# [What is needed]
What lines below contain the word "dimensions"? Please pull each one out.

# [Information supplied]

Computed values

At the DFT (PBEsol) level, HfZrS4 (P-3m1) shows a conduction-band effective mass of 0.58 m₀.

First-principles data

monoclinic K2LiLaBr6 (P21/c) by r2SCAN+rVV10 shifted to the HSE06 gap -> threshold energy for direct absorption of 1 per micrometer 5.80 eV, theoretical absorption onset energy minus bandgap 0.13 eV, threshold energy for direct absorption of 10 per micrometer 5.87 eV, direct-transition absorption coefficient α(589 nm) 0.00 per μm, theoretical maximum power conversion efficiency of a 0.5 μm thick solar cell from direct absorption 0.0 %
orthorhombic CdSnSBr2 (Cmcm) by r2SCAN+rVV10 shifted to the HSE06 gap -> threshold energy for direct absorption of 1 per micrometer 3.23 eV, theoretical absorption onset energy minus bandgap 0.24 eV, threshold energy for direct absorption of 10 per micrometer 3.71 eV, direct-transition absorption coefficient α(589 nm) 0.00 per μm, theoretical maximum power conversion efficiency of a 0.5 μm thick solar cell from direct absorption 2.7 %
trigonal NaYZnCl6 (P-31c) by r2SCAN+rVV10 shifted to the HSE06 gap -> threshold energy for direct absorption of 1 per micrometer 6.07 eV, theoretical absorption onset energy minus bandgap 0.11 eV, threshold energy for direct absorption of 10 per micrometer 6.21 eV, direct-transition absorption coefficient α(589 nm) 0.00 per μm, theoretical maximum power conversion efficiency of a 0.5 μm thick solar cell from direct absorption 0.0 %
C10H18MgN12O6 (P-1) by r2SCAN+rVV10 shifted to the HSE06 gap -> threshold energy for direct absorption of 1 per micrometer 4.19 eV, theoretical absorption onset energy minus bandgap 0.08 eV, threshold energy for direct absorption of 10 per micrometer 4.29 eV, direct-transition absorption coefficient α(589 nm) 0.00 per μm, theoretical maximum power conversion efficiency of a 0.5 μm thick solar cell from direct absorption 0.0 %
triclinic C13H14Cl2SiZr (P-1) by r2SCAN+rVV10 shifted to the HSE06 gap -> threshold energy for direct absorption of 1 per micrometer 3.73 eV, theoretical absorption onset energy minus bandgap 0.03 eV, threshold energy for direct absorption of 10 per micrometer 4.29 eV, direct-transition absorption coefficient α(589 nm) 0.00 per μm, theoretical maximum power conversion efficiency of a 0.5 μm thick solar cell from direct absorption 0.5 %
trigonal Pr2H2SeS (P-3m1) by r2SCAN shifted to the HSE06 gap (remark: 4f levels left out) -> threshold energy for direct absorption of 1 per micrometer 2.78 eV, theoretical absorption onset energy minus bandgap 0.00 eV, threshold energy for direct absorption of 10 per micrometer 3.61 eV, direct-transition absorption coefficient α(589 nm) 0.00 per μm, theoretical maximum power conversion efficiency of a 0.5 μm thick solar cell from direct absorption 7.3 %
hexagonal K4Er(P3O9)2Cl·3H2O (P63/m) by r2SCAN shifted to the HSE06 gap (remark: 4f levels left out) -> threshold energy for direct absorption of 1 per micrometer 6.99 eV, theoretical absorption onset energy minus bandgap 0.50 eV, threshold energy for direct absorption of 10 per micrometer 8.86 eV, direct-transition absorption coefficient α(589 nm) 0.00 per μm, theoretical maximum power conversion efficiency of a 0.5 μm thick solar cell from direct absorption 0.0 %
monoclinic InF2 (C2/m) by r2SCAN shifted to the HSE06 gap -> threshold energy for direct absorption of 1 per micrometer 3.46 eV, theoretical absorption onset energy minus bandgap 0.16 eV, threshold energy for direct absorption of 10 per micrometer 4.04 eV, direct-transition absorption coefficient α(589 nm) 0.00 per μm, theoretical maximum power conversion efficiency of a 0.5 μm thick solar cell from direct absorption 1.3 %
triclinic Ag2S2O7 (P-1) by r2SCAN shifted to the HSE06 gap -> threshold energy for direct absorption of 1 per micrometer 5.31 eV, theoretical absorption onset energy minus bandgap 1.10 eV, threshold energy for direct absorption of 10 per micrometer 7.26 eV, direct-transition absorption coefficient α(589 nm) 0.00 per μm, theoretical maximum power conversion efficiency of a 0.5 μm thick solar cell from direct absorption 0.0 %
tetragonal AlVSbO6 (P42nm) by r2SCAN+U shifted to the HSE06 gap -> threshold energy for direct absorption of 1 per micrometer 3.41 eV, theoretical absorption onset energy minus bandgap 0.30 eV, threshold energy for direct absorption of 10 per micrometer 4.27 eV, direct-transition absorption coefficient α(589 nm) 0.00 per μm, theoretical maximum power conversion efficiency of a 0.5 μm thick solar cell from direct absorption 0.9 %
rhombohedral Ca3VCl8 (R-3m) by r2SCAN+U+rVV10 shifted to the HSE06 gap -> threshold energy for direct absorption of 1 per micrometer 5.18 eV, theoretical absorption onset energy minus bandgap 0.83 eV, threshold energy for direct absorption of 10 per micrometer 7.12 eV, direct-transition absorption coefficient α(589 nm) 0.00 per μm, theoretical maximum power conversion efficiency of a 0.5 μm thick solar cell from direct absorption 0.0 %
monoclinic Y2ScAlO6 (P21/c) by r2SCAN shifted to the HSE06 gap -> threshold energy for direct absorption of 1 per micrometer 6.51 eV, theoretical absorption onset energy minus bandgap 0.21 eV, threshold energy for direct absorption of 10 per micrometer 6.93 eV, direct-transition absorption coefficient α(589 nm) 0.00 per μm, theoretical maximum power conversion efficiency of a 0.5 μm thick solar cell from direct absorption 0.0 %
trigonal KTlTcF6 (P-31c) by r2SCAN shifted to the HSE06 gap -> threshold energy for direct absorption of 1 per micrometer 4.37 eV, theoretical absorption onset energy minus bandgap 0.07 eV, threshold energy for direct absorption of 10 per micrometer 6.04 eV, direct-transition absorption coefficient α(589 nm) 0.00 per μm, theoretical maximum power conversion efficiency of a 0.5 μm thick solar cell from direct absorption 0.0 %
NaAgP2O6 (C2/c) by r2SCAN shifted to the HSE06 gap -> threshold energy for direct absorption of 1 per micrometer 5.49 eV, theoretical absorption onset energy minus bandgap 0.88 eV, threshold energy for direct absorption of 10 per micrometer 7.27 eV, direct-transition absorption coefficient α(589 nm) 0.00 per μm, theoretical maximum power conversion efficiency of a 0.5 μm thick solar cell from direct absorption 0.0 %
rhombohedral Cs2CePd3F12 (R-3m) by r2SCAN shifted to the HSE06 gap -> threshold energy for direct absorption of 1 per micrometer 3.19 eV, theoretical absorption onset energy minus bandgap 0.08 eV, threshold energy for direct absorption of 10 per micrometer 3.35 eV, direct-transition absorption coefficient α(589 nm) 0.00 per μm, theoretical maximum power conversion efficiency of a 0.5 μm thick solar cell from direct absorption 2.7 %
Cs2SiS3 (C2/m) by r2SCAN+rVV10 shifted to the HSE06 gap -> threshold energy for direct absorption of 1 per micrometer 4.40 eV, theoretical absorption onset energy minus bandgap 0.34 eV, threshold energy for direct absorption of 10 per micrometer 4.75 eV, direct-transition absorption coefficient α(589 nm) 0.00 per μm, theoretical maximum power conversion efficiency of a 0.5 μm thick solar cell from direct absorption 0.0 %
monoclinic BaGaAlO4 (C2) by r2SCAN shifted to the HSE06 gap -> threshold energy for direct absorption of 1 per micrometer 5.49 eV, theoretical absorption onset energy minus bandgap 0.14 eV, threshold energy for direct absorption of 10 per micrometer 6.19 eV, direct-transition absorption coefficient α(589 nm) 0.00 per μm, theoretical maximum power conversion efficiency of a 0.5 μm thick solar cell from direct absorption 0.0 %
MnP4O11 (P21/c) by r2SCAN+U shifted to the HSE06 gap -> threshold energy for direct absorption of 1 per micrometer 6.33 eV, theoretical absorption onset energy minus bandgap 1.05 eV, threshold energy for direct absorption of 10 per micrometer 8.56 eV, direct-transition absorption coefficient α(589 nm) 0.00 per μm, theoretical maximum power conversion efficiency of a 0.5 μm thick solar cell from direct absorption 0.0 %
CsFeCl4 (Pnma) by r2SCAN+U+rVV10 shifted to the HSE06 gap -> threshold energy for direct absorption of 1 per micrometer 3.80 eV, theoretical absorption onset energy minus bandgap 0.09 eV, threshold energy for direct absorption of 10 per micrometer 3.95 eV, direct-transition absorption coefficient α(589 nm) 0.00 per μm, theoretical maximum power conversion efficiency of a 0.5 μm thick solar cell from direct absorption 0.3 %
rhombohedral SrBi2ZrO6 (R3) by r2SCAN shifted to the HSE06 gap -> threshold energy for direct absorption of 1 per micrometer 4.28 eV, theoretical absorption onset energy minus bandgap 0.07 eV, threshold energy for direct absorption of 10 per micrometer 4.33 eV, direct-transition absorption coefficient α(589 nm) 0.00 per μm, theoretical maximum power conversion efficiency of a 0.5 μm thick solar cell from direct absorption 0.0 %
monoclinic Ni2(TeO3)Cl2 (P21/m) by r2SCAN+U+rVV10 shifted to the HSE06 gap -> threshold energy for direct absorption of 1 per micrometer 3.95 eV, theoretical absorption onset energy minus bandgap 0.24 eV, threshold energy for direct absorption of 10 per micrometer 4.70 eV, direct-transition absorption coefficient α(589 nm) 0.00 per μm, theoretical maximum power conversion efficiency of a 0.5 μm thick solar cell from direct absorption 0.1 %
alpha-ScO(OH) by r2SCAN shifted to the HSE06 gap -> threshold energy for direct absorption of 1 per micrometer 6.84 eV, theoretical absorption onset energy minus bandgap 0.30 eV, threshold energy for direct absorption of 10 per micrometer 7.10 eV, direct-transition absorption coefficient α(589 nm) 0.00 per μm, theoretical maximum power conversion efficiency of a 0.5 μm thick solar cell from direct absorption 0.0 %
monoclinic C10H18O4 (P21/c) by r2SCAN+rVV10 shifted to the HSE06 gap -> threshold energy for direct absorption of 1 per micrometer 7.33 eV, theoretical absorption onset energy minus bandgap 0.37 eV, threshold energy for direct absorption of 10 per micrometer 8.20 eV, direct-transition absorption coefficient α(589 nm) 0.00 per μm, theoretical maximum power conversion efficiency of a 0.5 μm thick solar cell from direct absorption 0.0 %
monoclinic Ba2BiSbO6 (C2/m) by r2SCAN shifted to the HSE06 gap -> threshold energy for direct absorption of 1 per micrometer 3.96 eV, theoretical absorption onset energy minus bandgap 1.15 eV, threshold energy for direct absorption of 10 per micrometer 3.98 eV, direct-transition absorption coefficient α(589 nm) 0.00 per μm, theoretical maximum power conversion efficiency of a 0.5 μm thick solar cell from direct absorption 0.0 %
--
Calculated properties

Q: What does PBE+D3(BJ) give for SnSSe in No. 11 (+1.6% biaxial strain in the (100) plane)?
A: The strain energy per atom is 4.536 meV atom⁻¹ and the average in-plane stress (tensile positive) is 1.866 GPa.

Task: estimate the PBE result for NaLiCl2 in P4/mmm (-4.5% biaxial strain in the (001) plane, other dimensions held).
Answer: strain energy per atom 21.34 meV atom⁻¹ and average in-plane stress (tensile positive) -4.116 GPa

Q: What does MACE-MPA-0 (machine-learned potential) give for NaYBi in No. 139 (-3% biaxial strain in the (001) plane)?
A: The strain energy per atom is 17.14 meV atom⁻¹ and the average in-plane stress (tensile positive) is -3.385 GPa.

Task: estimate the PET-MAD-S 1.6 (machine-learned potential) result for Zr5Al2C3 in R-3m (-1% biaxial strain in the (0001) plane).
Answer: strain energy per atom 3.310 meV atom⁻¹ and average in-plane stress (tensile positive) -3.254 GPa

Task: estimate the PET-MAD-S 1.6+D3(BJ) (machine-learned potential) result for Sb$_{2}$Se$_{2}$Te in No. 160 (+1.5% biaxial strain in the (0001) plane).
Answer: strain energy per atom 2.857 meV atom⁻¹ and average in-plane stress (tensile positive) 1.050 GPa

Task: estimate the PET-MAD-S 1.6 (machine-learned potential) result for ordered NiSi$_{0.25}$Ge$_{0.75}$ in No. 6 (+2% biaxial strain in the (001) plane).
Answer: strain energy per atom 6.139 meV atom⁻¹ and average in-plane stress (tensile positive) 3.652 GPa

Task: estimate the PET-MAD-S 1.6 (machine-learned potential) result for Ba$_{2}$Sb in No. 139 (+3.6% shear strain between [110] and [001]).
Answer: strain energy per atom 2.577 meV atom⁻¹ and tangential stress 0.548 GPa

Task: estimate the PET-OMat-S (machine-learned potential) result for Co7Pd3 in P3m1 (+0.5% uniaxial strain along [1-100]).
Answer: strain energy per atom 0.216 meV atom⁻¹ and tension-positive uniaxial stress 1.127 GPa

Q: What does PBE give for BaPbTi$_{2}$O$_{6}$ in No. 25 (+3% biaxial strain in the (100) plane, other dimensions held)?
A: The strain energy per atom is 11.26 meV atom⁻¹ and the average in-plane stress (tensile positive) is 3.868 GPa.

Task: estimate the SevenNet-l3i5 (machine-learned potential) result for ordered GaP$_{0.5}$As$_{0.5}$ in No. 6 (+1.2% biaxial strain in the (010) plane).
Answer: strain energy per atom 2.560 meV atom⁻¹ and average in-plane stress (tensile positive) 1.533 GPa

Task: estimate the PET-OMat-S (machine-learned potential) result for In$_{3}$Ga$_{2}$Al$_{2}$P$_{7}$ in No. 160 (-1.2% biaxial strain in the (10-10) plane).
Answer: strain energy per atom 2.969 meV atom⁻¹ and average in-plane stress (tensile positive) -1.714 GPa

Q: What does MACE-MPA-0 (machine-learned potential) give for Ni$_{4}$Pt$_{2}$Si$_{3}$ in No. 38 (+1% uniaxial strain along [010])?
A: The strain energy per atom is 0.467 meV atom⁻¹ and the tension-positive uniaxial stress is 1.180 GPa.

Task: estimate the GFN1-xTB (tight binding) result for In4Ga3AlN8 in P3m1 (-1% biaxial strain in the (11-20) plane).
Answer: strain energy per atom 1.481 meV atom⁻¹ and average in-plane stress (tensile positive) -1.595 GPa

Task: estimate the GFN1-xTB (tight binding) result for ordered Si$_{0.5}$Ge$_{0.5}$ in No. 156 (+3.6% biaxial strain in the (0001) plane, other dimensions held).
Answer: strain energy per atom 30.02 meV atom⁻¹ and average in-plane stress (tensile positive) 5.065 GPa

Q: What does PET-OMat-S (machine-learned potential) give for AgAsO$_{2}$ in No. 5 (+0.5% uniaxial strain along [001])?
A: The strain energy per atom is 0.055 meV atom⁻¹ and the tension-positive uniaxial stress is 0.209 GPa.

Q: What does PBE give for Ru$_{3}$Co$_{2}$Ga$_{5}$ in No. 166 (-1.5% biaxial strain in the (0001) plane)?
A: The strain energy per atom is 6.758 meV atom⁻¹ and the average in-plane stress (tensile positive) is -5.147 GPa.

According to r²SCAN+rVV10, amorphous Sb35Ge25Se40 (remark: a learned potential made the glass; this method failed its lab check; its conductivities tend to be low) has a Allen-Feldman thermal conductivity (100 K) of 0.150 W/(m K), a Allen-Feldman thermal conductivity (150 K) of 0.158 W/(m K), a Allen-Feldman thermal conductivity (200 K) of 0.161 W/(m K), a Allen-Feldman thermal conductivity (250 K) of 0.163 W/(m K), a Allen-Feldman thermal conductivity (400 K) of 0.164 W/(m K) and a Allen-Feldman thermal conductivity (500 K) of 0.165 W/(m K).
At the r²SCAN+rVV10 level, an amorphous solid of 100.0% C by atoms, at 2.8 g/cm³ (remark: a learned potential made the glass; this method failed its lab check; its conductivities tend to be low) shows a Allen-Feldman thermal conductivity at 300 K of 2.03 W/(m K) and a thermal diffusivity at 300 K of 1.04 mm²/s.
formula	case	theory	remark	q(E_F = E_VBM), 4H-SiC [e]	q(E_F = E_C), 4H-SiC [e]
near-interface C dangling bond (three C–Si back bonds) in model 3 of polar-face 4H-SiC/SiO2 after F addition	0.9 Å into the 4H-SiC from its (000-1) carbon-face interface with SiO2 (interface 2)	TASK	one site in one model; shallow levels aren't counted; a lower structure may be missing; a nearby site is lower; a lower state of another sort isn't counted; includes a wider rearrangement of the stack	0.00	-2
---
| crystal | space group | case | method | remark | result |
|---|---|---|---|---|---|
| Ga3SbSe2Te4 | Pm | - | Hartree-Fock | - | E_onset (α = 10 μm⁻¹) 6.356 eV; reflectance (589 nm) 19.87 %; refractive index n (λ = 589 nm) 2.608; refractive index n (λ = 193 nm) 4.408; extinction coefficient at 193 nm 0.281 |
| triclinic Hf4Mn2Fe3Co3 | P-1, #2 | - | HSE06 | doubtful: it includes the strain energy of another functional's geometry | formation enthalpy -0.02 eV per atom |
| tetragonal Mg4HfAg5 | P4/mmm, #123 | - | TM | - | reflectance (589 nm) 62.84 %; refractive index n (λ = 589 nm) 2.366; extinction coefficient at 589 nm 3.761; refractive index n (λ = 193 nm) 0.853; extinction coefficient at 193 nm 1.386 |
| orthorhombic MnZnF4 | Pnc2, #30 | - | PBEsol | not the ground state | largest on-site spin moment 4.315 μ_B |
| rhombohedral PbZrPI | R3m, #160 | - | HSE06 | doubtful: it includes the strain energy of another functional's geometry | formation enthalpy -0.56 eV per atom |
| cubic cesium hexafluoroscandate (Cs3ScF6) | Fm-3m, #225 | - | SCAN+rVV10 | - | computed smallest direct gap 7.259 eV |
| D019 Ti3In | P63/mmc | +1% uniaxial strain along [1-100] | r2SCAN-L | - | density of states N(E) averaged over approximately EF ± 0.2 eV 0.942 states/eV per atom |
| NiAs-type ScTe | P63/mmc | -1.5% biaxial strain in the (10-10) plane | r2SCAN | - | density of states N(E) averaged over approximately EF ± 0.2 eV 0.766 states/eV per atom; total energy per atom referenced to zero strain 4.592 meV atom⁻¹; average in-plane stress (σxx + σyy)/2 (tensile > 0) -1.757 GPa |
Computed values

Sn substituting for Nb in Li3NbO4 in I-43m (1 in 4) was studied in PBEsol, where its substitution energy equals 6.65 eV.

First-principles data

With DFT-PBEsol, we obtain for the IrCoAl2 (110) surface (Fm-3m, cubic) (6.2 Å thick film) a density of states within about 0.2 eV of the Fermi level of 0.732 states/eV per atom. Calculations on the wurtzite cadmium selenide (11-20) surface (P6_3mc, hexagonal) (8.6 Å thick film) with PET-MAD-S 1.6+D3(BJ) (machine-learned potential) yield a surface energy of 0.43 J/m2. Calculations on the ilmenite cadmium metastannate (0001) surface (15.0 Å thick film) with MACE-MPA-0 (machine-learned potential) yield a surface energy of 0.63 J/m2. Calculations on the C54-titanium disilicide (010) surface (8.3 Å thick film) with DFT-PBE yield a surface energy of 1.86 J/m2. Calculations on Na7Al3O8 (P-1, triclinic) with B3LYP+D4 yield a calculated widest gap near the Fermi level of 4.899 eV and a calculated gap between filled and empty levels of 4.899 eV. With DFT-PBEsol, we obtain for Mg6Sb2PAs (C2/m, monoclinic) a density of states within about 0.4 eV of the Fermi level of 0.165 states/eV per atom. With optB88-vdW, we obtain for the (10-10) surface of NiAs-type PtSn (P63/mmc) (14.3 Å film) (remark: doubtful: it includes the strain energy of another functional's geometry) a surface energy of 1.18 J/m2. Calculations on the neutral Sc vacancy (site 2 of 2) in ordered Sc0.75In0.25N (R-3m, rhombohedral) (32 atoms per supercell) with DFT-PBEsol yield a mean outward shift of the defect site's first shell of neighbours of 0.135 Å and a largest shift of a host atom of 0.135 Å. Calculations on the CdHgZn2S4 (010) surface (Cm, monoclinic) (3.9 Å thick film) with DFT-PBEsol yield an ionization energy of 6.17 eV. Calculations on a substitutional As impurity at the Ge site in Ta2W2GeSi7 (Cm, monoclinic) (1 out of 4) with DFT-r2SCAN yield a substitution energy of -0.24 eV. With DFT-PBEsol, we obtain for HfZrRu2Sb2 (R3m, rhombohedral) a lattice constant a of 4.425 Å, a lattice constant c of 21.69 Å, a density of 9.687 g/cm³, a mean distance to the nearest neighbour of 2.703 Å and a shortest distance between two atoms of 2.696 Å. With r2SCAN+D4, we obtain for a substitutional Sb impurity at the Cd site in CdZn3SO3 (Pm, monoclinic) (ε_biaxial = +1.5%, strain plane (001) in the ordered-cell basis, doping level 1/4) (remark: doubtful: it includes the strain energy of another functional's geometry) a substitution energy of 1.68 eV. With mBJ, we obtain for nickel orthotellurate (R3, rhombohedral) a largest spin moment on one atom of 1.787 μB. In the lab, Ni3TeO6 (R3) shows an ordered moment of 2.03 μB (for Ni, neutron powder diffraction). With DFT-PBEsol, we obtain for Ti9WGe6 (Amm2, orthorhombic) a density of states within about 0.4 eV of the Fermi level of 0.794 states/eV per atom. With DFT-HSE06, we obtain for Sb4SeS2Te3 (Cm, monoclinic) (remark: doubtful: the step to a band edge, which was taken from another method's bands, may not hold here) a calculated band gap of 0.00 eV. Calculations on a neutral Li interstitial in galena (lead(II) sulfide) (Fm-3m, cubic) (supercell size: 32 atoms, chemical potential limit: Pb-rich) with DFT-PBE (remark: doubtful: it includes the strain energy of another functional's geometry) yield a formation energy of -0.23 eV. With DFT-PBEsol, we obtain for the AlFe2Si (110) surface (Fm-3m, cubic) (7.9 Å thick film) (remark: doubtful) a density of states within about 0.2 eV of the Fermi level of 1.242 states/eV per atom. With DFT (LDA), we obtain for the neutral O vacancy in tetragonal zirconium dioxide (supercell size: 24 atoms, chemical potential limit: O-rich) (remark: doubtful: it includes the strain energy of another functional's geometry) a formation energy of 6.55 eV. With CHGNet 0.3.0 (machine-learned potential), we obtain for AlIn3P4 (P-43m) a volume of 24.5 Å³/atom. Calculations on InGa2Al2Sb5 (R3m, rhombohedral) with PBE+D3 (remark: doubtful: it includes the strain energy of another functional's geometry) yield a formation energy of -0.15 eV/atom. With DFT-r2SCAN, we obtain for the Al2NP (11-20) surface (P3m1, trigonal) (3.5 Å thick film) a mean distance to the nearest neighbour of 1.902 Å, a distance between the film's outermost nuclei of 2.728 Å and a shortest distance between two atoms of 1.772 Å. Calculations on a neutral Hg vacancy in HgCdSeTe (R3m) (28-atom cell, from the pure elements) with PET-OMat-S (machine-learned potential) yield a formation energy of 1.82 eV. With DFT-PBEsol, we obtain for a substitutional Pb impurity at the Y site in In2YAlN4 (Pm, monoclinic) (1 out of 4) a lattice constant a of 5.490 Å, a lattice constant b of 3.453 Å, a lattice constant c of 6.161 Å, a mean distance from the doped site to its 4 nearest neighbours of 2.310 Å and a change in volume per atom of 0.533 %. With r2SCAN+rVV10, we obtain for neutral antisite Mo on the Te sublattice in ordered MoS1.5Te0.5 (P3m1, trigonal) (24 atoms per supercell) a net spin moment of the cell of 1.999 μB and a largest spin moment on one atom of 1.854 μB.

# [Written response]
Task: estimate the PBE result for NaLiCl2 in P4/mmm (-4.5% biaxial strain in the (001) plane, other dimensions held).
Q: What does PBE give for BaPbTi$_{2}$O$_{6}$ in No. 25 (+3% biaxial strain in the (100) plane, other dimensions held)?
Task: estimate the GFN1-xTB (tight binding) result for ordered Si$_{0.5}$Ge$_{0.5}$ in No. 156 (+3.6% biaxial strain in the (0001) plane, other dimensions held).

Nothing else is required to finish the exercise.